Redevelopment plans supersede ordinances, and are increasingly used by developers, who often grow frustrated constructing buildings in 2017 based on ordinances from 2002.
Even when Bayonne’s zoning laws are finally updated, the Bayonne Muslims’ application may still be insufficient. By that time, the group may have decided to convert a building that suits its needs better, a possibility that highlights the group’s other issue – limited properties suitable for a place of worship. Waheed Akbar called the problem a “double-edged sword.”

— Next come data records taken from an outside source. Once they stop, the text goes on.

{"compound": "lead(II) oxide (PbO)", "system": "free-standing 2D crystal, +2% uniaxial strain along the shortest lattice vector", "method": "PBEsol", "in-plane lateral strain [%]": -1.704}
{"compound": "SnZrSe4", "system": "free-standing 2D crystal, uniaxial ΔL/L0 = +2.4% along the in-plane direction orthogonal to a shortest lattice vector", "method": "PBEsol", "in-plane lateral strain [%]": -0.430}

Simulation summary

clean Ir(111) surface after uptake of 11.8 N atoms/nm², removal of one surface atom as Ir(g), surface unit cell of 0.76 nm² by r2SCAN+rVV10 (remark: not checked against measurements; an upper bound) → minimum removal energy over the sites sampled, any ligands coming from the surface 8.58 eV
Si0.5Ge0.5(100)-(2×1) with one H on each dimer atom, after exchanging 6.5 H per nm² for Br, removal of one surface atom as SiBr(g), surface unit cell of 1.23 nm² by RPBE//r2SCAN+rVV10 (remark: not checked against measurements; an upper bound; one random arrangement of the alloy) → minimum removal energy over the sites sampled, any ligands coming from the surface 3.99 eV
AlN(10-10), with one OH on each top Al and one H on each top N, after adsorbing 4.3 HCl per nm², removal of one surface atom as AlCl3(g), surface unit cell of 0.93 nm² by HSE06//r2SCAN+rVV10 (remark: not checked against measurements; a rebuilt layer, which a real surface needn't reach; an upper bound; the starting surface has a lower form) → minimum removal energy over the sites sampled, any ligands coming from the surface 4.40 eV
Si(111):H with one H on every top-layer Si atom, plus 3.5 adsorbed H per nm², removal of one surface atom as SiH4(g), surface unit cell of 1.15 nm² by rev-vdW-DF2//r2SCAN+rVV10 (remark: not checked against measurements; a rebuilt layer, which a real surface needn't reach; an upper bound) → minimum removal energy over the sites sampled, any ligands coming from the surface 1.17 eV
initially bare InP(110), after adsorbing 4.1 Cl per nm², removal of one surface atom as InCl(g), 1.47 nm² cell by r2SCAN+rVV10 (remark: not checked against measurements; a rebuilt layer, which a real surface needn't reach; an upper bound) → minimum removal energy over the sites sampled, any ligands coming from the surface 2.62 eV
InGaZnO4 (amorphous, initially bare) after 2-for-1 substitution of Br for O at 3.4 O sites per square nanometer, removal of one surface atom as GaBr3(g), surface unit cell of 1.16 nm² by HSE06//r2SCAN+rVV10 (remark: not checked against measurements; a rebuilt layer, which a real surface needn't reach; an upper bound; one patch of a glass that a learned potential made) → minimum removal energy over the sites sampled, any ligands coming from the surface 2.26 eV
otherwise bare NiSi(010) slab (Pnma, with b the smallest lattice parameter) carrying 10.6 F adatoms per nm², removal of one surface atom as SiF4(g), surface unit cell of 1.13 nm² by rev-vdW-DF2//r2SCAN+rVV10 (remark: not checked against measurements; a rebuilt layer, which a real surface needn't reach; an upper bound; the starting surface has a lower form) → minimum removal energy over the sites sampled, any ligands coming from the surface 0.76 eV
OH/NH-terminated β-Si3N4(0001) (6.0/6.0 per nm²) after swapping 6.0 OH per nm² for F, removal of one surface atom as SiF4(g), surface unit cell of 1.50 nm² by rev-vdW-DF2//r2SCAN+rVV10 (remark: not checked against measurements; an upper bound; the starting surface has a lower form) → minimum removal energy over the sites sampled, any ligands coming from the surface 8.10 eV
Ge(111), with one H on each top Ge atom, after replacing 2.4 H per nm² by I, removal of one surface atom as GeI(g), 1.25 nm² cell by r2SCAN+rVV10 (remark: not checked against measurements; an upper bound) → minimum removal energy over the sites sampled, any ligands coming from the surface 5.13 eV
clean Mo(100) surface after uptake of 5.1 F atoms/nm², removal of one surface atom as MoF4(g), surface unit cell of 0.79 nm² by r2SCAN+rVV10 (remark: not checked against measurements; an upper bound; r2SCAN+rVV10's magnetism here may be an artefact) → minimum removal energy over the sites sampled, any ligands coming from the surface 7.56 eV
clean Al(100) surface after uptake of 18.9 H atoms/nm², removal of one surface atom as AlH3(g), surface unit cell of 1.27 nm² by RPBE//r2SCAN+rVV10 (remark: not checked against measurements; an upper bound) → minimum removal energy over the sites sampled, any ligands coming from the surface 0.97 eV
TiN(111), with a full layer of O in the places of the next N, after adsorbing 19.4 F per nm², removal of one surface atom as TiF4(g), surface unit cell of 0.93 nm² by rev-vdW-DF2//r2SCAN+rVV10 (remark: not checked against measurements; a rebuilt layer, which a real surface needn't reach; an upper bound) → minimum removal energy over the sites sampled, any ligands coming from the surface 1.08 eV
clean W(110) surface after uptake of 14.2 Cl atoms/nm², removal of one surface atom as WCl5(g), surface unit cell of 0.85 nm² by rev-vdW-DF2//r2SCAN+rVV10 (remark: not checked against measurements; a rebuilt layer, which a real surface needn't reach; an upper bound) → minimum removal energy over the sites sampled, any ligands coming from the surface 1.06 eV
rearranged form of α-cristobalite SiO2(101) with NH2, after replacing 3.7 NH2 per nm² by Cl, removal of one surface atom as SiCl4(g), surface unit cell of 1.63 nm² by RPBE//r2SCAN+rVV10 (remark: not checked against measurements; an upper bound; the surface is metastable, as it has a lower form) → minimum removal energy over the sites sampled, any ligands coming from the surface 11.29 eV
monoclinic HfO2(001) surface, aminated to give 3.8 bridging NH2 and 3.8 bridging OH per nm², onto which 7.6 HCl per nm² have been adsorbed, removal of one surface atom as HfCl4(g), surface unit cell of 1.05 nm² by r2SCAN+rVV10 (remark: not checked against measurements; a rebuilt layer, which a real surface needn't reach; an upper bound; the starting surface has a lower form) → minimum removal energy over the sites sampled, any ligands coming from the surface 3.84 eV
OH/H2O-terminated GaN(0001) (3:1, one ligand on every top Ga) after HF adsorption at 7.6 nm⁻², removal of one surface atom as NH3(g), surface unit cell of 1.05 nm² by RPBE//r2SCAN+rVV10 (remark: not checked against measurements; a rebuilt layer, which a real surface needn't reach; an upper bound; the polar slab has an unscreened field; the starting surface has a lower form) → minimum removal energy over the sites sampled, any ligands coming from the surface -0.45 eV
(111) surface of cubic bixbyite Y2O3, initially clean, after substitution of 2 Cl for each of 6.2 O atoms per nm², removal of one surface atom as YCl3(g), surface unit cell of 1.94 nm² by RPBE//r2SCAN+rVV10 (remark: not checked against measurements; a rebuilt layer, which a real surface needn't reach; an upper bound) → minimum removal energy over the sites sampled, any ligands coming from the surface 1.66 eV
initially bare α-Al2O3(0001) slab carrying 10.2 adsorbed HBr per nm², removal of one surface atom as H2O(g), surface unit cell of 1.37 nm² by r2SCAN+rVV10 (remark: not checked against measurements; a rebuilt layer, which a real surface needn't reach; an upper bound) → minimum removal energy over the sites sampled, any ligands coming from the surface 0.90 eV
initially bare Ni(111), after adsorbing 9.6 H per nm², removal of one surface atom as Ni(g), 0.62 nm² cell by r2SCAN+rVV10 (remark: not checked against measurements; an upper bound; its electronic state is in doubt) → minimum removal energy over the sites sampled, any ligands coming from the surface 6.18 eV
initially bare Cu(110), after adsorbing 16.7 Br per nm², removal of one surface atom as Cu(g), 0.72 nm² cell by RPBE//r2SCAN+rVV10 (remark: not checked against measurements; a rebuilt layer, which a real surface needn't reach; an upper bound) → minimum removal energy over the sites sampled, any ligands coming from the surface 3.73 eV
surface-hydroxylated bixbyite In2O3(111) (3.4 × 10¹⁴ bridging OH/cm²) after HCl uptake of 4.5 × 10¹⁴ cm⁻², removal of one surface atom as H2O(g), surface unit cell of 1.78 nm² by RPBE//r2SCAN+rVV10 (remark: not checked against measurements; a rebuilt layer, which a real surface needn't reach; an upper bound) → minimum removal energy over the sites sampled, any ligands coming from the surface 0.20 eV
surface-fluorinated MgO(111) with an initial bridging F density of 13.1 nm⁻² and 2 additional F in place of each of 3.3 O per nm², removal of one surface atom as MgF2(g), surface unit cell of 0.92 nm² by RPBE//r2SCAN+rVV10 (remark: not checked against measurements; a rebuilt layer, which a real surface needn't reach; an upper bound) → minimum removal energy over the sites sampled, any ligands coming from the surface 3.30 eV
clean Ru(0001) surface after uptake of 7.9 Cl atoms/nm², removal of one surface atom as Ru(g), surface unit cell of 0.76 nm² by r2SCAN+rVV10 (remark: not checked against measurements; an upper bound) → minimum removal energy over the sites sampled, any ligands coming from the surface 7.79 eV
(101) surface of anatase TiO2, initially clean, following adsorption of 2.6 HF nm⁻², removal of one surface atom as H2O(g), surface unit cell of 1.16 nm² by RPBE//r2SCAN+rVV10 (remark: not checked against measurements; an upper bound) → minimum removal energy over the sites sampled, any ligands coming from the surface 0.49 eV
Computed values

When the Ni-Sn-Bi compound Ni3Sn2Bi2 (space group C2/m) (+0.75% biaxial strain in the (001) plane) is calculated with PET-OMat-S (machine-learned potential), the strain energy is 0.775 meV/atom and the mean in-plane stress (negative in compression) is 0.822 GPa.
We ran r2SCAN+D4 on zinc-blende InAs (+1% biaxial strain in the (001) plane) and found that its strain energy is 1.288 meV/atom and its mean in-plane stress (negative in compression) is 0.748 GPa.
We ran WC on GeSiS4 (space group I-4) (+2.4% uniaxial strain along [110]) and found that its strain energy is 0.716 meV/atom and its stress along the uniaxial loading direction (positive for tension) is 0.425 GPa.
We ran PET-OMAD-S (machine-learned potential) on Ti4CN3 (space group P4/mmm) (-2% uniaxial strain along [001]) and found that its strain energy is 6.700 meV/atom and its stress along the uniaxial loading direction (positive for tension) is -11.90 GPa.
We ran DFT (PBEsol) on PdSeS (space group P21/c) (-1.6% biaxial strain in the (010) plane) and found that its strain energy is 5.135 meV/atom and its mean in-plane stress (negative in compression) is -2.476 GPa.
We ran PET-OMat-S+D3(BJ) (machine-learned potential) on mercury zinc telluride (HgZnTe2) (space group P-4m2) (-0.75% uniaxial strain along [110]) and found that its strain energy is 0.114 meV/atom and its stress along the uniaxial loading direction (positive for tension) is -0.178 GPa.
When ScSnSe2I (space group I-4m2) (+3% uniaxial strain along [001]) is calculated with DFT (PBE), the strain energy is 5.048 meV/atom and the stress along the uniaxial loading direction (positive for tension) is 1.614 GPa.
When the Au-Cu compound Au3Cu4 (space group Imm2) (+2% biaxial strain in the (001) plane, other dimensions held) is calculated with EAM (force field) (remark: doubtful: it relaxed to a cell whose proportions differ from the given one's by over 8%), the strain energy is 13.55 meV/atom and the mean in-plane stress (negative in compression) is 7.520 GPa.
We ran PET-MAD-S 1.6 (machine-learned potential) on tantalum titanium vanadium carbide (Ta3Ti2V2C7) (space group R-3m) (+0.75% biaxial strain in the (11-20) plane) and found that its strain energy is 1.696 meV/atom and its mean in-plane stress (negative in compression) is 3.497 GPa.
When W4S5Se3 (space group Cm) (+2% biaxial strain in the (100) plane) is calculated with PBE+D3(BJ), the strain energy is 11.77 meV/atom and the mean in-plane stress (negative in compression) is 5.096 GPa.
We ran PET-MAD-S 1.6 (machine-learned potential) on indium telluride (In7Te10) (space group R32) (+1.2% biaxial strain in the (11-20) plane) and found that its strain energy is 1.215 meV/atom and its mean in-plane stress (negative in compression) is 0.427 GPa.
When cadmium zinc sulfide (CdZnS2) (space group P-4m2) (-1.5% biaxial strain in the (001) plane) is calculated with Stillinger-Weber (force field), the strain energy is 4.000 meV/atom and the mean in-plane stress (negative in compression) is -1.932 GPa.
We ran PET-OMat-S (machine-learned potential) on CoNi3Si8 (space group Pmmm) (+1.5% biaxial strain in the (001) plane) and found that its strain energy is 3.730 meV/atom and its mean in-plane stress (negative in compression) is 3.028 GPa.
When a freestanding sheet of thallium iodide (TlI) (+1.5% biaxial strain in its plane) is calculated with DFT (PBEsol), the strain energy is 2.288 meV/atom and the average in-plane stress (tensile positive) is 0.452 N/m.
We ran DFT (PBEsol) on bismuth scandium oxide (BiScO3) (space group R3c) (-1.5% biaxial strain in the (0001) plane) and found that its strain energy is 5.492 meV/atom and its mean in-plane stress (negative in compression) is -4.412 GPa.
We ran CHGNet 0.3.0+D3(BJ) (machine-learned potential) on MgZn5O6 (space group P3m1) (-2% biaxial strain in the (0001) plane) and found that its strain energy is 5.344 meV/atom and its mean in-plane stress (negative in compression) is -3.609 GPa.
We ran DFT (PBEsol) on FeSi-type RuSi (-2.25% biaxial strain in the (001) plane, other dimensions held) and found that its strain energy is 23.18 meV/atom and its mean in-plane stress (negative in compression) is -13.43 GPa.
When Ba3Ti2SnO9 (space group P4/mmm) (+2.4% biaxial strain in the (100) plane) is calculated with SevenNet-l3i5 (machine-learned potential), the strain energy is 13.69 meV/atom and the mean in-plane stress (negative in compression) is 6.416 GPa.
We ran GFN1-xTB (tight binding) on fcc Sn (+2.4% uniaxial strain along [111], other dimensions held) and found that its strain energy is 12.86 meV/atom and its stress along the uniaxial loading direction (positive for tension) is 8.179 GPa.
We ran DFT (PBE) on CuPt-ordered In2PAs (space group R3m) (+1.5% biaxial strain in the (0001) plane) and found that its strain energy is 3.922 meV/atom and its mean in-plane stress (negative in compression) is 1.650 GPa.
We ran SevenNet-l3i5 (machine-learned potential) on a freestanding sheet of GeBiSbTe4 (+2.4% biaxial strain in its plane) and found that its strain energy is 6.283 meV/atom and its average in-plane stress (tensile positive) is 1.741 N/m.
When Co4GeSi3 (space group R3) (+1% biaxial strain in the (0001) plane) is calculated with DFT (PBEsol), the strain energy is 2.741 meV/atom and the mean in-plane stress (negative in compression) is 4.018 GPa.
When the Co-Pd compound Co2Pd (space group Immm) (-1.5% biaxial strain in the (001) plane) is calculated with DFT (PBEsol) (remark: doubtful), the strain energy is 6.336 meV/atom.
When Li2PbMgP2O8 (space group P-3) (+1.6% uniaxial strain along [11-20], other dimensions held) is calculated with DFT (PBE), the strain energy is 1.347 meV/atom and the stress along the uniaxial loading direction (positive for tension) is 2.468 GPa.
We ran DFT (PBE) on a freestanding sheet of SnSTe (+0.5% biaxial strain in its plane) and found that its strain energy is 0.323 meV/atom and its average in-plane stress (tensile positive) is 0.627 N/m.
When wurtzite AlN (space group P63mc) (+1% uniaxial strain along [0001]) is calculated with SevenNet-l3i5+D3(BJ) (machine-learned potential), the strain energy is 0.996 meV/atom and the stress along the uniaxial loading direction (positive for tension) is 3.084 GPa.
We ran PET-OMAD-S (machine-learned potential) on titanium tin sulfide (TiSnS4) (space group I-4) (+3% uniaxial strain along [001], other dimensions held) and found that its strain energy is 2.274 meV/atom and its stress along the uniaxial loading direction (positive for tension) is 0.947 GPa.
We ran CHGNet 0.3.0 (machine-learned potential) on hafnium titanium vanadium oxide (HfTi2VO8) (space group Pmmm) (-3% uniaxial strain along [001]) and found that its strain energy is 10.86 meV/atom and its stress along the uniaxial loading direction (positive for tension) is -10.60 GPa.
When the Ti-V-Co compound TiVCo2 (space group Pmm2) (+2.4% biaxial strain in the (001) plane, other dimensions held) is calculated with DFT (PBE) (remark: doubtful), the strain energy is 18.53 meV/atom.
When Ag2NiSn (space group P4/nmm) (+2% biaxial strain in the (110) plane) is calculated with PET-MAD-S 1.6 (machine-learned potential), the strain energy is 3.007 meV/atom and the mean in-plane stress (negative in compression) is 1.521 GPa.
When the Al-Cu compound AlCu (space group P-6m2) (+0.8% biaxial strain in the (0001) plane) is calculated with EAM (force field) (remark: doubtful: it relaxed to a cell whose proportions differ from the given one's by over 8%), the strain energy is 0.865 meV/atom and the mean in-plane stress (negative in compression) is 1.207 GPa.
When PbSiCl6 (space group P312) (+2.25% shear strain between [11-20] and [0001]) is calculated with MACE-MPA-0+D3(BJ) (machine-learned potential), the strain energy is 0.046 meV/atom and the τ is 0.020 GPa.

At the ωB97M-V//ωB97X-D3(BJ) level, the gas-phase dissociation SnMe2(NMe2) → SnMe(NMe2) + CH3 (remark: not checked against measurements) shows a bond strength (BDE, 0 K) of 1.23 eV.

According to PBE0-D3(BJ)//ωB97X-D3(BJ), the gas-phase dissociation SiPhF2 → SiF2 + Ph (remark: not checked against measurements) has a bond strength (BDE, 0 K) of 2.31 eV.

At the PBE0-D3(BJ)//ωB97X-D3(BJ) level, gas-phase GaHF₂ fragmenting into GaHF and atomic fluorine (remark: not checked against measurements) shows a bond strength (BDE, 0 K) of 5.27 eV.

At the r²SCAN-D4//ωB97X-D3(BJ) level, the gas-phase dissociation RhCp(CO)(py) → RhCp(py) + CO (py: pyridine) (remark: not checked against measurements) shows a bond strength (BDE, 0 K) of 1.67 eV.

At the ωB97M-V//ωB97X-D3(BJ) level, the gas-phase dissociation SeEtCl → SeEt + Cl (remark: not checked against measurements) shows a bond strength (BDE, 0 K) of 2.67 eV.

According to PBE0-D3(BJ)//ωB97X-D3(BJ), the dissociation of gaseous PtBr₂(CO)₂ into PtBr₂(CO) and CO (remark: not checked against measurements) has a bond strength (BDE, 0 K) of 1.83 eV.

According to PBE0-D3(BJ)//ωB97X-D3(BJ), the gas-phase dissociation ZnMe(O2CH) → ZnMe + O2CH (remark: not checked against measurements) has a bond strength (BDE, 0 K) of 4.42 eV.

At the B2GP-PLYP-D3(BJ)//ωB97X-D3(BJ) level, gas-phase Sb(CF₃)Cl₂ fragmenting into Sb(CF₃)Cl and atomic chlorine (remark: not checked against measurements) shows a bond strength (BDE, 0 K) of 3.30 eV.

At the B2GP-PLYP-D3(BJ)//ωB97X-D3(BJ) level, the gas-phase dissociation SiBr(NMe2) → Si(NMe2) + Br (remark: not checked against measurements) shows a bond strength (BDE, 0 K) of 3.77 eV.

At the ωB97M-V//ωB97X-D3(BJ) level, the gas-phase dissociation TaEtCl3 → TaEtCl2 + Cl (remark: not checked against measurements; a ground state's spin is unsure) shows a bond strength (BDE, 0 K) of 4.69 eV.

At the PBE0-D3(BJ)//ωB97X-D3(BJ) level, the gas-phase dissociation AsH2(SMe) → AsH(SMe) + H (remark: not checked against measurements) shows a bond strength (BDE, 0 K) of 2.73 eV.

At the r²SCAN-D4//ωB97X-D3(BJ) level, gas-phase InCl(OH) fragmenting into In(OH) and atomic chlorine (remark: not checked against measurements) shows a bond strength (BDE, 0 K) of 2.21 eV.

According to PBE0-D3(BJ)//ωB97X-D3(BJ), the gas-phase dissociation HfCpMe → HfCp + CH3 (remark: not checked against measurements) has a bond strength (BDE, 0 K) of 3.07 eV.

At the B2GP-PLYP-D3(BJ)//ωB97X-D3(BJ) level, the dissociation of gaseous AlCl₂(NH₃) into AlCl₂ and NH₃ (remark: not checked against measurements) shows a bond strength (BDE, 0 K) of 1.15 eV.

At the r²SCAN-D4//ωB97X-D3(BJ) level, the gas-phase dissociation AlH(OMe) → Al(OMe) + H (remark: not checked against measurements) shows a bond strength (BDE, 0 K) of 1.66 eV.

At the B2GP-PLYP-D3(BJ)//ωB97X-D3(BJ) level, the gas-phase dissociation SnCl3(NHtBu) → SnCl2(NHtBu) + Cl (remark: not checked against measurements) shows a bond strength (BDE, 0 K) of 3.51 eV.

At the r²SCAN-D4//ωB97X-D3(BJ) level, the gas-phase dissociation ZnMe(OCH2CF3) → ZnMe + OCH2CF3 (remark: not checked against measurements) shows a bond strength (BDE, 0 K) of 3.82 eV.

At the r²SCAN-D4//ωB97X-D3(BJ) level, the gas-phase dissociation GaMe2(SiMe3) → GaMe(SiMe3) + CH3 (remark: not checked against measurements) shows a bond strength (BDE, 0 K) of 2.86 eV.

According to CCSD(T)//ωB97X-D3(BJ), the gas-phase dissociation Si(SiH3)F3 → Si(SiH3)F2 + F (remark: not checked against measurements) has a bond strength (BDE, 0 K) of 6.91 eV.

According to B2GP-PLYP-D3(BJ)//ωB97X-D3(BJ), gas-phase SiHBr fragmenting into SiH and atomic bromine (remark: not checked against measurements) has a bond strength (BDE, 0 K) of 3.69 eV.

At the ωB97M-V//ωB97X-D3(BJ) level, the gas-phase dissociation GaBr3(OMe2) → GaBr2(OMe2) + Br (remark: not checked against measurements) shows a bond strength (BDE, 0 K) of 3.69 eV.

At the CCSD(T)//ωB97X-D3(BJ) level, Mg(NH₂) → Mg + NH₂ (gas phase) (remark: not checked against measurements) shows a bond strength (BDE, 0 K) of 1.93 eV.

“Right now, Bayonne is a tough place to purchase anything,” he said. “If we buy another warehouse we have to go to a zoning board again which we don’t want to do, and there are no churches for sale right now.” A church would be ideal for a new mosque because they predate and often have exceptions to zoning rules that make it difficult to convert pre-existing structures that were not used as a place of worship. Akbar remains optimistic that a better site will turn up. As for the controversy that swirled around the zoning board meeting, Akbar said, “It is what it is.”